Alluvial fan aggradation in low relief, humid-temperate landscapes, Uwharrie National Forest, North Carolina Piedmont

Abstract

We describe the soils, stratigraphy, distribution and ages of alluvial fans in the North Carolina Piedmont to understand factors contributing to their formation in this low relief, humid-temperate setting. We find that those contributing factors (i.e., contributing source basin area and rock type; and climate) parallel, but do not precisely mimic those of arid and semi-arid climate fans. Digital elevation model (DEM) and field observations revealed that about 25% of 209 mapped basin outlets contain alluvial fans. Fans are all < 0.01 km2 in area, with a contributing basin area threshold of ~0.1km2 above which fans are not commonly observed. Fans issuing from basins underlain by more easily weatherable and erodible argillites are generally larger than those that contain more resistant rhyolites. Radiocarbon dates of fan sediments are dominantly late Holocene (13 ages < 3000 ka; two ages between 7000–10,000 ka), with notably no late-Pleistocene aged fans.

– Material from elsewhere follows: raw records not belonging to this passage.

interface of GaSb0.5625As0.4375 with InP0.375As0.625 on a (110) GaSb substrate by ML-HSE06 with spin–orbit coupling (remark: this method failed a lab check) => electron barrier from the first layer into the second -0.24 eV
trigonal Ba1 F6 Si2 (space group P-31m) by ML-r2SCAN+U => mean electron effective mass 0.86 electron masses
triclinic Bi3 O7 Sb1 (space group P-1), H substitutional on O by ML-HSE (remark: further charges may be stable) => transition level above valence band (+1/0) 2.82 eV
rhombohedral Bi (space group R-3m), Hg as a dilute alloying solute by ML-r2SCAN+rVV10 => heat of solution from its element 0.56 eV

orthorhombic YGe3(010)/cubic lanthanum antimonide (100) interface by ML-r²SCAN+rVV10 (remark: this method failed a lab check) → work of interfacial separation 1.37 J m-2
fluorite-type PtIn2(111)/cubic lanthanum(100) interface by ML-r²SCAN+rVV10 (remark: this method failed a lab check) → work of interfacial separation 2.22 J m-2
indium monoselenide (0001) [P-6m2]/trigonal praseodymium(III) oxide (01-11) interface by ML-r²SCAN+rVV10 (remark: this method failed a lab check) → work of interfacial separation 0.35 J m-2
MAX-phase Zr2InN(0001)/monoclinic zirconia(111) interface by ML-r²SCAN+rVV10 (remark: this method failed a lab check) → work of interfacial separation 2.40 J m-2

Learned estimates of DFT results for known or invented materials (not calculations)

| Compound | Space group | Functional | E<sub>f</sub> [eV atom⁻¹] |
|---|---|---|---|
| rhombohedral Sc<sub>4</sub>AgC<sub>2</sub>Ga | R-3m, No. 166 | ML-r2SCAN | -0.58 |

Estimates, from a fitted model

Columns: ML-estimated band gap [electronvolts]; ML-estimated compression modulus [GPa]
Ba0.34Zn0.66Se = 2.70, 45.1
K2Zn0.2Cd0.8Te2 = 2.57, 18.3
SnAgRb2Se4 = 1.74, 18.0
Li2SrP4O12 = 8.03, 56
titanium(I) bromide = 0.91, 34.3
Ta0.4Sb0.6Ag3Se4 = 1.03, 35.0
K3Cu0.2Na0.8Sn3Se8 = 1.95, 17.0
WCrScO6 = 2.31, 183
GaYSr2Te5 = 1.16, 34.0
K3SmSb2S8 = 2.08, 20.1
Pr4S3NCl2.4Br0.6 = 3.20, 57
GaN0.99C0.01 = 3.33, 205
MoSr2O5 = 3.51, 70
NaFBiSe3 = 1.25, 28.5
AlAs4Se8 = 1.49, 22.2
Ta11Na5O30 = 4.10, 149
ZrCu0.05Si0.95O4 = 5.37, 226
SrAsSe3 = 1.73, 31.9
Sr2SO5 = 5.69, 68
Nd2SeO6 = 4.48, 125
PbCoPr2O6 = 1.30, 147
MgCu2GeTe4 = 0.98, 49.9
PbO1.92Cl0.08 = 2.39, 84
TlHg2AgS4 = 1.05, 46.4
NaGe0.02Sn0.98As = 0.67, 31.2
CuIn2.85Ga0.15Te5 = 0.91, 32.9
CuAl0.22Ga0.78Te2 = 1.42, 52
Rb2Cd0.95Mn0.05I4 = 3.38, 10.7
KF·H2O = 7.98, 21.4
NaFe3H6W0.02Se1.98O14 = 2.47, 60
Sc2O2.85S0.15 = 5.09, 177
WMgCl4O2 = 3.27, 22.9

Estimates from a network trained on simulations for possibly hypothetical materials.

Sr3Co2Si4 in C2/m | ML-r²SCAN | estimated band gap with SOC: 0.00 eV
Na3TaSe2S2 in Fmm2 | ML-r2SCAN+rVV10 shifted to the HSE06 gap | V_d: 9.5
Within ML-r2SCAN meta-GGA, the L21 GaMnNi2 (110) surface is found to have a γ_surf of 1.69 J m-2.

Within ML-r2SCAN+rVV10, the (01-11) surface of PbTiI6 in P-3m1 is found to have a γ_surf of 0.18 J m-2.

the Cu3Ti (110) surface in P4/nmm, #129 was studied in ML-r2SCAN meta-GGA, where its γ_surf equals 1.82 J m-2.

Within ML-r2SCAN+rVV10, the GdK3O7Si2 (0001) surface in P63/mcm, #193 is found to have a γ_surf of 0.99 J m-2.

the Ti7Zn (301) surface in I4/mmm, #139 was studied in ML-r2SCAN meta-GGA, where its γ_surf equals 1.95 J m-2.

the PTe2Y4Zn (11-3) surface in P2/m, #10 was studied in ML-r2SCAN+rVV10, where its γ_surf equals 0.85 J m-2.

Within ML-r2SCAN+rVV10, the Au3In3IrS5 (10-2) surface in P-1, #2 is found to have a γ_surf of 0.65 J m-2.

Within ML-r2SCAN meta-GGA, the AsGaHK (20-1) surface in Cm, #8 is found to have a γ_surf of 0.41 J m-2.

Within ML-r2SCAN meta-GGA, the AlO7SbTi2 (001) surface in P1, #1 is found to have a γ_surf of 0.62 J m-2.

the Cs3SbSe3 (111) surface in P213, #198 was studied in ML-r2SCAN+rVV10, where its γ_surf equals 0.27 J m-2.

Within ML-r2SCAN+rVV10, the (0001) surface of RbTbS2 in R-3m is found to have a γ_surf of 0.62 J m-2.

Within ML-r2SCAN+rVV10, the As2Br2Cd3Hg (130) surface in P2/m, #10 is found to have a γ_surf of 0.35 J m-2.

Within ML-r2SCAN meta-GGA, the (100) surface of SrGe2O5 in Pnma is found to have a γ_surf of 0.59 J m-2.

Within ML-r2SCAN+rVV10, the BiLi5S4 (101) surface in Immm, #71 is found to have a γ_surf of 0.45 J m-2.

Within ML-r2SCAN+rVV10, the Ce2NpS6Tl3 (001) surface in C2/m, #12 is found to have a γ_surf of 0.42 J m-2.

the Hf3HgSr (011) surface in Cmcm, #63 was studied in ML-r2SCAN meta-GGA, where its γ_surf equals 1.17 J m-2.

Ba$_{4}$Sm$_{6}$Sc$_{2}$As$_{2}$O$_{21}$ (space group P6$_{3}$/m, #176) was studied in ML-r2SCANh, where its electronic part of the relative permittivity (ε$_{el}$) equals 3.9.
the rubidium gadolinium telluride RbGdTe$_{4}$ (space group P4/nbm, #125) was studied in ML-HSE06, where its electronic part of the relative permittivity (ε$_{el}$) equals 8.
the magnesium aluminum hafnium nitride MgAl$_{2}$HfN$_{4}$ (space group I$\bar{4}$2m, #121) was studied in ML-HSE06, on the structure from r2SCAN, where its ε$_{∞}$ (HSE06) equals 4.7.
Within ML-r2SCAN+U and HSE06, LiVO2 (space group I41/amd) is found to have an electronic part of the relative permittivity (ε$_{el}$) of 4.6.
FrCsKZrOF$_{5}$ (space group P$\bar{1}$, #2) was studied in ML-r²SCAN, where its electronic part of the relative permittivity (ε$_{el}$) equals 2.3.
Within ML-r²SCAN, Pb$_{6}$Y$_{2}$FeSn$_{2}$Te$_{13}$ (space group P$\bar{1}$, #2) is found to have a r2SCAN electronic dielectric constant of 17.
Within ML-r2SCANh, the calcium tin oxide Ca$_{7}$Sn$_{4}$O$_{19}$ (space group C2/m, #12) is found to have an electronic part of the relative permittivity (ε$_{el}$) of 3.3.
Within ML-HSE06, YTiO$_{3}$(NO$_{3}$) (space group Cmce, #64) is found to have an electronic part of the relative permittivity (ε$_{el}$) of 3.4.
the rubidium potassium bromide RbKBr$_{2}$ (space group C2/c, #15) was studied in ML-r2SCAN and r2SCAN+rVV10, where its electronic part of the relative permittivity (ε$_{el}$) equals 2.5.
Within ML-HSE06, CuSO$_{3}$ (space group C2/m, #12) is found to have an electronic part of the relative permittivity (ε$_{el}$) of 3.4.
Within ML-r²SCAN, Rb$_{4}$Te$_{3}$S$_{3}$ (space group P2$_{1}$, #4) is found to have a r2SCAN electronic dielectric constant of 5.6.
Within ML-HSE06, FeBiO$_{4}$Cl (space group P4/nmm, #129) is found to have an electronic part of the relative permittivity (ε$_{el}$) of 5.2.
the barium magnesium hafnium sulfide Ba$_{2}$MgHfS$_{5}$ (space group Cmc2$_{1}$, #36) was studied in ML-HSE06, where its electronic part of the relative permittivity (ε$_{el}$) equals 5.2.
Y$_{2}$ZrAl$_{2}$Ge$_{2}$Te$_{8}$ (space group Cmc2$_{1}$, #36) was studied in ML-r2SCAN and r2SCAN+rVV10, where its electronic part of the relative permittivity (ε$_{el}$) equals 12.
Zn$_{3}$Sn$_{2}$P$_{4}$Te (space group I$\bar{4}$m2, #119) was studied in ML-r²SCAN, where its r2SCAN electronic dielectric constant equals 10.
Within ML-r2SCAN+U and HSE06, Ba2MnSi2O7 (space group P42/mnm) is found to have an electronic part of the relative permittivity (ε$_{el}$) of 2.9.
lithium iron(III) pyrophosphate (space group C2, #5) was studied in ML-PBEsol+U, where its electronic part of the relative permittivity (ε$_{el}$) equals 3.7.
the strontium calcium oxide SrCa$_{2}$O$_{3}$ (space group Immm, #71) was studied in ML-HSE06, where its electronic part of the relative permittivity (ε$_{el}$) equals 3.3.
Within ML-r²SCAN, the copper scandium oxide CuSc$_{3}$O$_{6}$ (space group R$\bar{3}$, #148) is found to have an electronic part of the relative permittivity (ε$_{el}$) of 6.2.
Within ML-HSE06, palladium dinitrate (space group P2$_{1}$/c, #14) is found to have an electronic part of the relative permittivity (ε$_{el}$) of 3.2.
BaB5O7N (space group R3) was studied in ML-r²SCAN, where its electronic part of the relative permittivity (ε$_{el}$) equals 2.9.
MoS$_{3}$O (space group P1, #1) was studied in ML-HSE06, where its electronic part of the relative permittivity (ε$_{el}$) equals 6.1.
magnesium tantalate (space group Pbcn, #60) was studied in ML-r²SCAN, where its electronic part of the relative permittivity (ε$_{el}$) equals 4.3.
Within ML-r2SCAN+U and HSE06, the strontium zinc ruthenium oxide Sr$_{2}$ZnRuO$_{5}$ (space group Cmc2$_{1}$, #36) is found to have an electronic part of the relative permittivity (ε$_{el}$) of 4.5.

Estimates, from a fitted model

TaMnN4 has an ML-estimated enthalpy of formation of -0.54 eV/atom at room temperature.
material=SbH5, property=ML-estimated ΔH_f, value=0.30 eV atom⁻¹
Al2Zn3GaGe6 (space group P-6m2)
functional: ML-r2SCAN
unscreened free-carrier plasma energy ħω_p: 4.78 eV

Ca3TeO6 (space group R-3), at 300 K
functional: ML-r2SCAN
four-phonon share of heat-carrying phonon scattering in per cent: 3.27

Surrogate-model predictions for materials that may not exist (not calculations).

Task: estimate the ML-hybrid DFT (HSE06) result for a (20-3)-oriented CdPb2O2Br2 surface (C2/m, No. 12) (from the bulk band edges).
Answer: E_vac − E_VBM 6.5 eV

Task: estimate the ML-hybrid DFT (HSE06) result for a (100)-oriented NH4LiBeF4 surface (Pna2_1, No. 33) (from the bulk band edges).
Answer: E_vac − E_VBM 9.6 eV

Q: What does ML-DFT (r2SCAN) give for a (010)-oriented PbSn3O5 surface (P-1, No. 2) (from the bulk band edges)?
A: The E_vac − E_VBM is 4.8 eV.

Task: estimate the ML-r2SCAN+U result for a (100)-oriented VMnBaSe2O9 surface (Pc, No. 7) (from the bulk band edges).
Answer: E_vac − E_VBM 6.2 eV

Q: What does ML-r2SCAN+rVV10 give for a (0001)-oriented Mg2BaP2 surface (P-3m1, No. 164) (from the bulk band edges)?
A: The E_vac − E_VBM is 4.0 eV.

Task: estimate the ML-hybrid DFT (HSE06) result for the (100) surface of FrAgS (Cmcm) (from the bulk band edges).
Answer: E_vac − E_VBM 4.6 eV

Q: What does ML-r2SCAN+U give for a (110)-oriented MoRb3F8 surface (Pnnm, No. 58) (from the bulk band edges)?
A: The E_vac − E_VBM is 5.5 eV.

Q: What does ML-DFT (r2SCAN) give for a (011)-oriented TmRbP4O12 surface (P2_1/c, No. 14) (from the bulk band edges) (remark: 4f levels left out)?
A: The E_vac − E_VBM is 7.9 eV.

Q: What does ML-hybrid DFT (HSE06) give for a (001)-oriented YSbO3 surface (P2_1/c, No. 14) (from the bulk band edges)?
A: The E_vac − E_VBM is 5.6 eV.

Q: What does ML-hybrid DFT (HSE06) give for a (110)-oriented Cr3CdS4 surface (Pmn2_1, No. 31) (from the bulk band edges)?
A: The E_vac − E_VBM is 5.6 eV.

Task: estimate the ML-DFT (r2SCAN) result for the (111) surface of La2CdO4 (C2/m) (from the bulk band edges).
Answer: E_vac − E_VBM 5.2 eV

Task: estimate the ML-DFT (r2SCAN) result for the (11-20) surface of Ga3O3N (R-3m) (from the bulk band edges).
Answer: E_vac − E_VBM 6.5 eV

Task: estimate the ML-DFT (r2SCAN) result for a (100)-oriented BeCdO2 surface (P4_12_12, No. 92) (from the bulk band edges).
Answer: E_vac − E_VBM 6.1 eV

Task: estimate the ML-DFT (r2SCAN) result for a (10-2)-oriented ZrSrGeO5 surface (P-1, No. 2) (from the bulk band edges).
Answer: E_vac − E_VBM 7.2 eV

Q: What does ML-hybrid DFT (HSE06) give for the (112) surface of CaMgTe2 (P-4m2) (from the bulk band edges)?
A: The E_vac − E_VBM is 6.0 eV.

Task: estimate the ML-hybrid DFT (HSE06) result for a (112)-oriented MgK2B4N4H20 surface (I4_1/a, No. 88) (from the bulk band edges).
Answer: E_vac − E_VBM 7.0 eV

Task: estimate the ML-hybrid DFT (HSE06) result for a (021)-oriented AlAsTe surface (Pnma, No. 62) (from the bulk band edges).
Answer: E_vac − E_VBM 5.3 eV

Task: estimate the ML-r2SCAN+U result for a (001)-oriented AlBO3 surface (C2/c, No. 15) (from the bulk band edges).
Answer: E_vac − E_VBM 8.1 eV

Task: estimate the ML-DFT (r2SCAN) result for a (210)-oriented olivine ZnLi2Br4 surface (from the bulk band edges).
Answer: E_vac − E_VBM 7.4 eV

Task: estimate the ML-hybrid DFT (HSE06) result for the (121) surface of TlWSbO6 (Ima2) (from the bulk band edges).
Answer: E_vac − E_VBM 8.0 eV

Task: estimate the ML-hybrid DFT (HSE06) result for a (001)-oriented NbTi2NiN5 surface (P2_1, No. 4) (from the bulk band edges).
Answer: E_vac − E_VBM 6.0 eV

Task: estimate the ML-DFT (r2SCAN) result for a (001)-oriented SrSiO3 surface (C2/c, No. 15) (from the bulk band edges).
Answer: E_vac − E_VBM 6.5 eV

Q: What does ML-hybrid DFT (HSE06) give for the (01-1) surface of Ca2PdV2O8 (P-1) (from the bulk band edges)?
A: The E_vac − E_VBM is 7.3 eV.

Q: What does ML-DFT (r2SCAN) give for a (100)-oriented CaBaTe2O8 surface (I-4m2, No. 119) (from the bulk band edges)?
A: The E_vac − E_VBM is 7.8 eV.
At the ML-DFT (r2SCAN) level, Ca2Pd7AlAs3 (space group I-4m2) shows a B_0 of 119 GPa.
Formula, Symmetry, Method, Remark, Result
Zn3V on top of SiO2, -, ML-r2SCAN, a learned potential made the glass, rigid work of separation 0.2 J/m²
GaLi8O6, "R-3, rhombohedral", ML-r2SCAN, -, predicted bandgap energy 0.0 eV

Properties predicted by machine learning for possibly hypothetical materials

Task: estimate the ML-r²SCAN with HSE06 band edges result for the Pt3Sn/AlGaN2(000-1) interface (remark: this method failed a lab check).
Answer: electron barrier 2.4 eV

Q: What does ML-r²SCAN with hybrid band edges give for the amorphous Ti0.3Hf0.7O2/Ga2AsP interface (remark: a learned potential made the glass; this method failed a lab check)?
A: The electron barrier is 1.0 eV.

Task: estimate the ML-HSE06 result for interstitial O in Na2PdIn2O6 in C2/m (remark: further charges may be stable).
Answer: transition level above valence band (+1/0) 0.8 eV

Q: What does ML-r²SCAN with HSE06's shift give for amorphous Ge0.53Te0.26Se0.21 (remark: a learned potential made the glass; this method failed a lab check)?
A: The estimated Tauc gap is 0.5 eV.

Task: estimate the ML-r2SCAN result for NbRu/amorphous Al2O3 (remark: a learned potential made the glass; this method failed a lab check).
Answer: effective work function 4.1 eV

Task: estimate the ML-r2SCAN result for the (211) surface of Y2Ru2O7 in Fd-3m.
Answer: surface energy 1.7 J/m²

Task: estimate the ML-r²SCAN+rVV10 result for the (10-13) gallium(III) telluride surface in P-31m, no. 162.
Answer: surface energy 0.2 J/m²

Q: What does ML-HSEsol give for magnesium scandium sulfide in Pnma, no. 62?
A: The static dielectric constant is 14.

Q: What does ML-r2SCAN give for a dilute Y dopant in manganese in Im-3m, no. 229?
A: The heat of solution from its element is 1.3 eV.

Task: estimate the ML-r²SCAN with HSE06's shift result for amorphous Ge65Ti20Si15 oxide (remark: a learned potential made the glass; this method failed a lab check).
Answer: estimated Tauc gap 5.0 eV

Q: What does ML-r²SCAN+rVV10 give for BL Au2Se3O10 (remark: this method failed a lab check)?
A: The work of separation is 0.40 J/m².

Q: What does ML-HSE06 + SOC give for In0.5625Ga0.4375As0.0625Sb0.9375/AlSb on GaSb(001) (remark: this method failed a lab check)?
A: The electron barrier from the first layer into the second is 0.7 eV.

V3Pd on AlSb(001) was studied in ML-r²SCAN, where its interfacial energy per unit area (γ_int) equals 0.7 J m⁻².
WGe2 on Si(111), with segregated S was studied in ML-r²SCAN, where its interfacial energy per unit area (γ_int) equals 0.9 J m⁻².
Within ML-r²SCAN, Ir2P on InAlP2(110) is found to have an interfacial energy per unit area (γ_int) of 0.7 J m⁻².
Within ML-r²SCAN, CdTe(110) contacted by Ta2Ni is found to have an interfacial energy per unit area (γ_int) of 1.1 J m⁻².
Within ML-r²SCAN, CaAl2 on Ge(001) is found to have an interfacial energy per unit area (γ_int) of 0.1 J m⁻².
AlSb(001) contacted by LaC2 was studied in ML-r²SCAN, where its interfacial energy per unit area (γ_int) equals -0.2 J m⁻².
CdS(000-1) contacted by PtSi was studied in ML-r²SCAN, where its interfacial energy per unit area (γ_int) equals 0.9 J m⁻².
Ge(111) contacted by RhO2 was studied in ML-r²SCAN, where its interfacial energy per unit area (γ_int) equals -2.7 J m⁻².
GaN(10-10) contacted by Hf was studied in ML-r²SCAN, where its interfacial energy per unit area (γ_int) equals -2.6 J m⁻².
Within ML-r²SCAN, H-terminated diamond(110) contacted by V3Pt is found to have an interfacial energy per unit area (γ_int) of 1.7 J m⁻².
InGaP2(001) contacted by FeGe was studied in ML-r²SCAN, where its interfacial energy per unit area (γ_int) equals 1.3 J m⁻².
InP(001) contacted by YTe was studied in ML-r²SCAN, where its interfacial energy per unit area (γ_int) equals -0.4 J m⁻².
Fm-3m Au0.88Fe0.12 has an ML-estimated lattice parameter a of approximately 8.0 Å.

Per our discussion, CaGe6H8O7 (C2/m) has an ML-estimated volume per atom V₀ of 12.66 Å³.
B6 Pd12 Y1 [R-3m] was studied in ML-DFT (r2SCAN), where its reflectance (650 nm) equals 54.8 %.
B4 Hf1 Mo1 Ta2 [P3c1] was studied in ML-DFT (r2SCAN), where its reflectance (650 nm) equals 53.5 %.
Within ML-DFT (r2SCAN), Th5Zn4Mn4 [I4/m] is found to have a reflectance (650 nm) of 64.1 %.
Within ML-DFT (r2SCAN), TiPdMgRu [F-43m] is found to have a reflectance (650 nm) of 51.9 %.
Ba2PtRh [P63/mmc] was studied in ML-r2SCAN+rVV10, where its reflectance (650 nm) equals 40.2 %.
Fe2Ga3Al5 [Cm] was studied in ML-DFT (r2SCAN), where its reflectance (650 nm) equals 55.0 %.
Y6Ga2Al [P-62m] was studied in ML-DFT (r2SCAN), where its reflectance (650 nm) equals 53.7 %.
Within ML-DFT (r2SCAN), Al4 Cu1 Si2 Y1 [P4/mmm] is found to have a reflectance (650 nm) of 55.1 %.
Ni1 Pd1 Rh2 Ta2 [R-3m] was studied in ML-DFT (r2SCAN), where its reflectance (650 nm) equals 52.3 %.
Within ML-DFT (r2SCAN), As1 In1 La3 [C2/m] is found to have a reflectance (650 nm) of 48.3 %.
ScGe5 [P6/mmm] was studied in ML-DFT (r2SCAN), where its reflectance (650 nm) equals 73.3 %.
Ca2 Co2 Cu12 Ga1 Zn13 [Cm] was studied in ML-DFT (r2SCAN), where its reflectance (650 nm) equals 73.0 %.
compound	functional	electron barrier [eV]
In(101) on BaF2(111) (fluorite structure)	ML-r2SCAN+rVV10 with HSE06 band edges	3.01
{"formula": "BLa₃", "sg": "#194", "case": "neutral vacancy on the boron sublattice (V_B), boron chemical potential at its upper limit", "xc": "ML-r²SCAN", "E_form [eV]": 0.70}
{"formula": "PSb₃Si₂Zn₂(010) surface", "sg": "#5", "xc": "ML-r²SCAN", "surface energy σ [J/m^2]": 0.67}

triclinic Ba3RaSr8Sn4O20 in P-1 / ML-HSE06 / predicted energy band gap 4.42 eV
monoclinic YSi2BiPbO8 in C2/c / ML-HSE06 / predicted energy band gap 4.57 eV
Machine-learning estimates for known or invented materials

ML-r²SCAN run on SrMgGa2 [P63/mmc] finished: plasma frequency = 3.62 eV
ML-r²SCAN run on Eu₄TaTi₂Se₁₀ [I4̄m2] finished: plasma frequency = 0.63 eV
ML-r²SCAN run on Sr₃Mg₃Zr₄Zn₄Co₅ [Amm2] finished: plasma frequency = 1.84 eV
ML-r²SCAN run on Mn₂IrAl [R3̄m] finished: plasma frequency = 3.27 eV
ML-r²SCAN run on W2SnB [P63/mmc] finished: plasma frequency = 5.52 eV
ML-r²SCAN run on CaPt₃Ga₂ [C2/m] finished: plasma frequency = 3.68 eV
ML-r²SCAN run on Ni₃Pt₃Fe₂ [Pmmm] finished: plasma frequency = 5.42 eV
ML-r²SCAN run on Fe₃W₃Ni₂ [Immm] finished: plasma frequency = 3.59 eV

Neural-network predictions

ML-r²SCAN+rVV10 and r²SCAN gives triclinic C21H14N4 in P-1, triclinic a hole Frohlich coupling of 1.79.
compound, space group, method, result
Pd2ZnAl4, #8, ML-DFT-r2SCAN, imaginary dielectric function ε_2 (interband only) at 1 eV 34.0
Mg2VNi3W2O13, #1, ML-DFT-r2SCAN, F_vib(100 K) 70.1 meV atom⁻¹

Values estimated by a neural network for known or invented materials

amorphous TaGdO4 on 4H-SiC
functional: ML-r2SCAN with hybrid band edges
remark: a learned potential made the glass; this method failed a lab check
CBO (TaGdO₄ relative to 4H-SiC): 0.27 eV

non-crystalline Se₀.₃₈Te₀.₃₂Ge₀.₂Ga₀.₁
functional: ML-r2SCAN+D3
remark: a learned potential made the glass
energy of formation: -0.16 eV/atom

NiAl on ZnO(000-1)
functional: ML-r2SCAN with HSE06 band edges
remark: this method failed a lab check
Schottky barrier Φn: -0.03 eV

Zn2GaPN4 (I-4), at 300 K
functional: ML-r²SCAN
isotopically pure κph: 47 W m-1 K-1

SrNd3Os4Al12 [Imm2], (210) surface by ML-r2SCAN → vacuum work function 3.69 eV
Zn4SeO3 [P-43m], V_Zn migration, ion charge: 2, path: the easiest by ML-HSE06 on a learned potential's paths → E_mig 0.81 eV
Zr9Ga4S [Cmcm] by ML-r2SCAN (remark: without LO-TO splitting) → ω_max(Γ) 316 cm⁻¹
NaGdI4 [P2/c] by ML-r2SCAN → ion-clamped dielectric constant 3.76
Mg3ScN3 [P-1] by ML-HSE06 → ion-clamped dielectric constant 5.34
ScRhO3 [Pnma] by ML-r2SCAN → conduction-band effective mass 2.48 m_0
KAlF4 [Cmcm], (010) surface by ML-RPBE → DFT-RPBE adsorption energy E_ads of N 3.33 eV
Sr2VN3 [C2/c], molybdenum-for-vanadium substitution (Mo_V), in the growth environment that most promotes this defect by ML-r2SCAN with HSE06 band edges (remark: further charges may be stable) → formation energy with the Fermi level at midgap -0.75 eV
Hf3Be2Ta3 [Cmcm] by ML-r2SCAN → modulus of rigidity 64 GPa
Li2Sr3Br8 [C2/m], (111) surface by ML-r2SCAN → surface energy σ 0.18 J m-2
R-3m RbLuS2(10-14) on F-43m AlSb(110) by ML-r2SCAN+rVV10 with HSE06 band edges → valence-band edge of the film above that of the substrate -1.56 eV
silver aluminum diselenide (AgAlSe2) [I-42d], nickel-for-aluminum substitution (Ni_Al) by ML-r2SCAN with HSE06 band edges (remark: further charges may be stable) → charge-state transition level (1+/0) referenced to the VBM 0.29 eV
In2AsP(001) with a NbGa3 overlayer by ML-r2SCAN with HSE06 band edges (remark: this method failed a lab check) → n-type Schottky barrier height -0.05 eV
junction between InxAl1−xP (x = 0.375) and Si1−xGex (x = 0.40625) on Si0.34375Ge0.65625(001) by ML-HSE06 + spin-orbit coupling (remark: this method failed a lab check) → conduction-band edge of the second layer above that of the first layer -0.20 eV
ZnIn2Se2S2 [C2], neutral sulfur vacancy (V_S), S-rich limit by ML-r2SCAN+rVV10 → formation energy 2.35 eV
NH4GaWAs4 [P1] by ML-HSE06 → estimated band gap 1.32 eV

We thus infer that fan aggradation is predicated on watershed characteristics – and climates – that favor high sediment supply to discharge ratios. Detailed soil and sediment descriptions from pits located on 15 fans reveal that approximately half exhibit cumulic over-thickened soil profiles forming dominantly in sheetflood deposits, providing evidence of ongoing, relatively slow deposition. Low iron ratios measured from those fan soils suggests recycling of more developed soils from basin hillslopes. Occasional matrix-supported debris flow deposits in some fans provide evidence of much less common, rapid (0.5–1 m) fan accumulation. While acknowledging a paucity of detailed climate records in the Piedmont precludes identifying precise mechanistic relationships, our mapping, soils and sedimentologic data suggest that climates favoring modest hillslope erosion without extreme runoff lead to periods of fan aggradation in this transport-limited landscape. Overall, this work documents significant rock-type modulated, climate-driven Holocene landscape evolution in the south-eastern US Piedmont predating legacy sediment erosion and deposition that has gone largely underappreciated.